Published April 2, 2021
Published April 2, 2021
Douglas

Douglas has successfully agreed on a comprehensive refinancing package of €2.55 billion, providing a strong financial position for the next five years.

The financing package comprises a €600 million senior secured term loan, €1,305 million of senior secured notes, €475 million of senior PIK notes, and a €170 million revolving credit line. Douglas’s shareholders—the financial investor CVC and the Kreke family—have also underscored their commitment and continued support to the company by providing an additional €220 million of equity funding.

“We placed our entire financing structure on a solid and long-term foundation at an early stage,” CEO Tina Müller said. “Institutional investors and our owners are well aware of our operating performance as a digital enterprise with brick-and-mortar business. Douglas will consistently expand its potential as Europe’s leading beauty platform and continue to interlink its e-commerce and in-store operations. The new financing package will give Douglas more leeway to conduct its operative business and for strategic initiatives.”

The refinancing is expected to close on April 8 and the existing debt financing will be repaid in full at that time, in addition to ~€100 million of additional cash reserves being funded to the company’s balance sheet.

Douglas started the fiscal year 2020/21 with record growth in e-commerce, generating online sales growth of 74 percent to €433 million. In spite of the lockdowns across Europe, the Douglas Group generated sales of €1.2 billion in the first quarter, a decrease of only 7.1 percent (like-for-like) compared to the corresponding period in the previous year, in a market that was more than challenging. In Germany, sales were stable with a decline of only 3.3 percent (like-for-like).

The Experts Speak:

“If the market is supportive of a name like Douglas then it may pave the way for other similar companies to do the same, so we could potentially see more aggressive deals come to market in the coming months,” Jeff Mueller, Eaton Vance’s Co-Director of High-Yield Bonds, told Bloomberg.

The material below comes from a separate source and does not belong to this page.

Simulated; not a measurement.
{"series": "on several surfaces: AlMe₃ monomer binds at X–H and loses Me as CH₄", "what_changes": "the surface", "about": "These values are gathered from the members' own records, and the series may have further members that aren't given here. A pair of members is compared in the methods that have both. The methods disagree on it if two put it in opposite orders, each by more than any stated margin, and it's otherwise too close to tell if one is within that margin. Signs are counted likewise. A percentage is null where the mean size is within the margin. Agreement between methods doesn't show that they're right.", "quantities": [{"quantity": "the barrier from the lowest earlier minimum on the surface to the saddle, in eV", "methods_and_checks": [{"for": ["Si(100)-(2×1), with one NH₂ and one H on each dimer, and every NH₂ on the same side of the row", "Si(100)-(2×1), with one OH and one H on each dimer, and every OH on the same side of the row", "amorphous SiO₂ with 4.1 OH per nm²", "α-cristobalite SiO₂(101) with 4.9 NH₂ per nm²"], "about": "Plane-wave PAW DFT on slabs in VASP 6.6.1, with no zero-point terms. A learned potential proposed the structures, r²SCAN+rVV10 converged them, and any other method is a single point on those. This sort of step missed our check against measurements. Against 4 measured apparent activation energies, of silanes with silica's OH and of water with Al–CH₃, with zero-point terms added, r²SCAN+rVV10 was off by 0.27 eV on average (31% of their mean size), and too low in 2. On the same structures the error was 0.26 eV (30%) in HSE06-D3(BJ), 0.28 eV (33%) in rev-vdW-DF2, 0.48 eV (56%) in RPBE. Of 5 differences over 0.3 eV between those cases, r²SCAN+rVV10 had the right sign in 3, and was off by 0.45 eV (55%) on average. One reference was measured in supercritical CO₂, and one is our slope through two measured rates. No barrier of a metal precursor, or on a nitride, was checked. As a rough test of energies, one molecule's ligand exchanges in r²SCAN+rVV10 released this share of a whole cycle's measured heat, which includes the film's condensation: 72% for Al₂O₃. These checks, and any counts of repeated searches, are from calculations in our DFT code, another code. On our DFT code's structures for 81 cases, VASP's barriers and energies differed from that code's by a mean 0.016 eV in r²SCAN+rVV10 (1.4% of their mean size), by 0.009 eV or less in HSE06-D3(BJ) and RPBE (under 1%), and by 0.031 eV in rev-vdW-DF2 (3%). In the 38 quickest of 64 cases that were repeated whole, r²SCAN+rVV10's values differed by a median 0.013 eV (1%). But three of those searches ended with another path or site, and had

“As much as European leveraged finance conditions could be described as an issuer’s market right now, rising case counts and extended lockdowns in Germany, France and Italy in recent days should not be overlooked,” said Neill Keaney, a credit analyst at CreditSights in London.

“The PIKs are much riskier, but at 9% you have a lot of income to accrue while watching the story play out,” Mark Benbow, a fund manager at Aegon Asset Management in Edinburgh, told Bloomberg. “Importantly, for those there is no imminent risk of default now that they have managed to refinance the shorter-dated bond.”

“We have more conviction in the secured notes, the PIK is definitely one that could be volatile,” he said.

“I would have expected a double-digit coupon given its junior ranking in the capital structure, but the market is hunting for yield,” said Solweig Pierronnet, Senior Credit Analyst at Spread Research in Lyon, France.

“Investors usually don’t like to price the future, but that’s a reflection of the current environment,” Spread’s Pierronnet said.

One comfort for investors: the company plans to go public in the next few years, which means it could start reducing its debt burden to prepare for a listing, said Aegon’s Benbow.